Alan MacDiarmid, co-discoverer of the field of conducting polymers, more commonly known as “synthetic metals,” was the chemist responsible in 1977 for the chemical and electrochemical doping of polyacetylene, (CH)x, the “prototype” conducting polymer, and the “rediscovery” of polyaniline, now the foremost industrial conducting polymer. Alan G. MacDiarmid shared a Nobel Prize in Chemistry with Dr. Alan J. Heeger and Dr. Hideki Shirakawa.
The Royal Swedish Academy of Sciences awarded the prize to the three for the discovery and development of conductive polymers. Alan G. MacDiarmid (born April 14, 1927; mother, Ruby and father, Archibald MacDiarmid ) grew up in New Zealand, and received his Ph.D. at University of Wisconsin 1953 and at University of Cambridge, UK, 1955. He was associate professor at University of Pennsylvania 1956 and received a professorship there 1964. Since 1988 he is Blanchard Professor of Chemistry.
In 1973, he began research on (SN)x, an unusual polymeric material with metallic conductivity. His interest in organic conducting polymers began in 1975 when he was introduced to a new form of polyacetylene by Dr. Hideki Shirakawa at the Tokyo Institute of Technology. The ensuing collaboration between MacDiarmid, Shirakawa and Alan Heeger (then at the Department of Physics at the University of Pennsylvania) led to the historic discovery of metallic conductivity in an organic polymer.
MacDiarmid recalled that he invited Shirakawa to Penn to study polymers after they met over a cup of green tea at a conference at the Tokyo Institute of Technology, where MacDiarmid was giving a lecture. When MacDiarmid-who noted that he likes “pretty things”-showed Shirakawa a “golden-colored” polymer made of silver nitride, Shirakawa showed him a “beautiful silvery polymer” made of polyacetylene. “I said, ‘If I can get some money, could you come and join me for a year at Penn?’” MacDiarmid said.
“And he said ‘Yes.’” While at Penn, they soon found that Shirakawa’s silvery polymer “showed some conductivity, not very high, but this elemental analysis also showed that there was impurity in it. So we said, ‘Well, obviously, you make it more pure, you get a higher conductivity.’” But, MacDiarmid noted, Shirakawa found that “the purer he got it, the more the conductivity decreased instead of increasing.” They then added iodine, which removed some of the tightly packed electrons, “and suddenly the conductivity increased within a few seconds to millions and billions of times higher than what it was before.”
MacDiarmid and Heeger enjoyed a “very, very crucial and successful collaboration for about 10 years,” MacDiarmid recalled. “We would arrange to get together every Saturday morning-we strictly said not to discuss anything specific; purely to sit down and let our minds wander and consider crazy things, which we did.” From his point of view, MacDiarmid said, the “whole climate of Penn is really just great” for research, and its interdisciplinary strengths are complemented by the quality of its students. “We all know that the research done in a given research group cannot be better than the students-undergraduate, graduate or post-doctoral,” he said. “If you have very good people working-not for you but with you, then the chances of finding very important, critical, unexpected things are pretty high.”

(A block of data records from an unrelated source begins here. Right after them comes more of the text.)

Simulation summary

With r2SCAN+rVV10, we obtain for the 119Sn Mössbauer spectrum of Sn5Sb4Se (space group I4/mmm) a mean IS (vs. CaSnO3 or SnO2) of 2.70 mm/s.

With r²SCAN, we obtain for the 119Sn Mössbauer spectrum of orthorhombic Nd3Ni2Sn7 (space group Cmmm) a mean IS (vs. CaSnO3 or SnO2) of 2.05 mm/s.

Calculations on the 119Sn Mössbauer spectrum of monoclinic La3Pt2Sn4 (space group C2/m) with r²SCAN yield a mean IS (vs. CaSnO3 or SnO2) of 1.84 mm/s.

With r²SCAN, we obtain for the 119Sn Mössbauer spectrum of orthorhombic Sr2CoCuSn4 (space group Amm2) a mean IS (vs. CaSnO3 or SnO2) of 1.94 mm/s.

Calculations on the 119Sn Mössbauer spectrum of orthorhombic Ti12AlSn3 (space group Pmmm) with r²SCAN yield a mean IS (vs. CaSnO3 or SnO2) of 1.49 mm/s.

Calculations on the 119Sn Mössbauer spectrum of monoclinic Sn3AsSe2 (space group C2/c) with r2SCAN+rVV10 yield a mean IS (vs. CaSnO3 or SnO2) of 3.23 mm/s.

With r²SCAN, we obtain for the 119Sn Mössbauer spectrum of orthorhombic RhAuSn4 (space group Pbam) a mean IS (vs. CaSnO3 or SnO2) of 2.23 mm/s.

Calculations on the 119Sn Mössbauer spectrum of rhombohedral MnPd2Sn4 (space group R-3m) with r²SCAN yield a mean IS (vs. CaSnO3 or SnO2) of 2.06 mm/s.

With r²SCAN, we obtain for the 119Sn Mössbauer spectrum of Sc2IrPd3Sn4 (space group P-4m2) a mean IS (vs. CaSnO3 or SnO2) of 1.65 mm/s.

Calculations on the 119Sn Mössbauer spectrum of cubic CaSn7 (space group Fm-3m) with r²SCAN yield a mean IS (vs. CaSnO3 or SnO2) of 2.81 mm/s.

With r²SCAN, we obtain for the 119Sn Mössbauer spectrum of rhombohedral In3SnO6 (space group R-3) a mean IS (vs. CaSnO3 or SnO2) of 0.56 mm/s.

Calculations on the 119Sn Mössbauer spectrum of monoclinic PtCu2Sn8 (space group C2/m) with r²SCAN yield a mean IS (vs. CaSnO3 or SnO2) of 2.24 mm/s.

Calculations on the 119Sn Mössbauer spectrum of monoclinic SrZnSn2 (space group P21/m) with r²SCAN yield a mean IS (vs. CaSnO3 or SnO2) of 2.13 mm/s.

With r²SCAN, we obtain for the 119Sn Mössbauer spectrum of monoclinic La3Zn4Sn4 (space group C2/m) a mean IS (vs. CaSnO3 or SnO2) of 1.80 mm/s.

With r²SCAN, we obtain for the 119Sn Mössbauer spectrum of Sr4AlSn3 (space group Pmm2) a mean IS (vs. CaSnO3 or SnO2) of 1.94 mm/s.

With r²SCAN, we obtain for the 119Sn Mössbauer spectrum of tetragonal LaRhCuSn2 (space group P4/nmm) a mean IS (vs. CaSnO3 or SnO2) of 1.70 mm/s.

{"formula": "monoclinic Mg1 Rh2 Sn2 Y1", "sg": "C2/m, monoclinic", "xc": "DFT-LDA", "DOS within ~0.4 eV of E_F [states/eV per atom]": 0.507}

HSE03 run on TaNb2CN2 (space group P3m1, #156), neutral niobium-on-tantalum antisite (site 2 of 2), 48-atom cell finished: D(E) averaged from about 0.4 eV below to about 0.4 eV above E_F = 0.263 states/eV per atom
DFT-LDA run on palladium phosphide Pd2P (space group P31m, #157), zinc dopant on a palladium site (11-fold site), 1 in 18 finished: D(E) averaged from about 0.4 eV below to about 0.4 eV above E_F = 0.521 states/eV per atom
r2SCAN meta-GGA run on La3Ru intermetallic (space group Pnma, #62), copper dopant on a ruthenium site, 1 in 8 finished: D(E) averaged from about 0.4 eV below to about 0.4 eV above E_F = 1.100 states/eV per atom
r²SCAN+rVV10 run on RhNiCu2Al4 (space group C2), Fe substituting for Ni, 1 in 4 finished: D(E) averaged from about 0.4 eV below to about 0.4 eV above E_F = 0.312 states/eV per atom, spin polarization near the Fermi level = -1.15 %, net magnetic moment of the simulation cell (spin only) = 1.387 Bohr magnetons, largest atomic spin magnetic moment = 1.649 Bohr magnetons
r2SCAN meta-GGA run on NpP (space group Fm-3m) finished: D(E) averaged from about 0.4 eV below to about 0.4 eV above E_F = 1.132 states/eV per atom, spin polarization near the Fermi level = 69.70 %, largest atomic spin magnetic moment = 3.504 Bohr magnetons; vs measured: ordered moment 1.8 μB (NaCl type, for Np, smaller of two moments in 3+3- structure)
HSE06 hybrid DFT run on molybdenum mononitride (MoN) (space group P31c, #159), hafnium dopant on a molybdenum site (site 1 of 2), 1 in 24 (remark: doubtful: the cells may differ in a second way, such as a distortion that only some of them made, so their differences needn't come from the stated change) finished: D(E) averaged from about 0.4 eV below to about 0.4 eV above E_F = 0.286 states/eV per atom
r2SCAN meta-GGA run on tantalum chromium carbide Ta3CrC4 (space group P4/mmm, #123), iron dopant on a chromium site, 1 in 4 finished: D(E) averaged from about 0.4 eV below to about 0.4 eV above E_F = 0.356 states/eV per atom, spin polarization near the Fermi level = 5.83 %, net magnetic moment of the simulation cell (spin only) = 9.881 Bohr magnetons, largest atomic spin magnetic moment = 2.838 Bohr magnetons
DFT-LDA run on rhombohedral elemental antimony (space group R-3m, #166), substitutional cobalt atom, 1 in 32 finished: D(E) averaged from about 0.4 eV below to about 0.4 eV above E_F = 0.390 states/eV per atom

This initial discovery and ensuing studies, in collaboration with Shirakawa, resulted in the first chemical doping of (CH)x and detailed physics studies with Heeger. That an organic polymer could be readily doped to the metallic regime introduced a phenomenon, completely new and unexpected to both the chemistry and physics communities.
This unleashed a flood-gate of research world-wide in chemistry and physics concerning interrelationships between the chemistry, structure and electronic properties of semiconducting and metallic organic polymers which has continued to expand unabatedly to this day.
Technological opportunities for application of these materials in such diverse areas as rechargeable batteries, electromagnetic interference shielding, antistatic dissipation, stealth applications, corrosion inhibition, flexible “plastic” transistors and electrodes, electroluminescent polymer displays, to name but a few, continue to be actively pursued.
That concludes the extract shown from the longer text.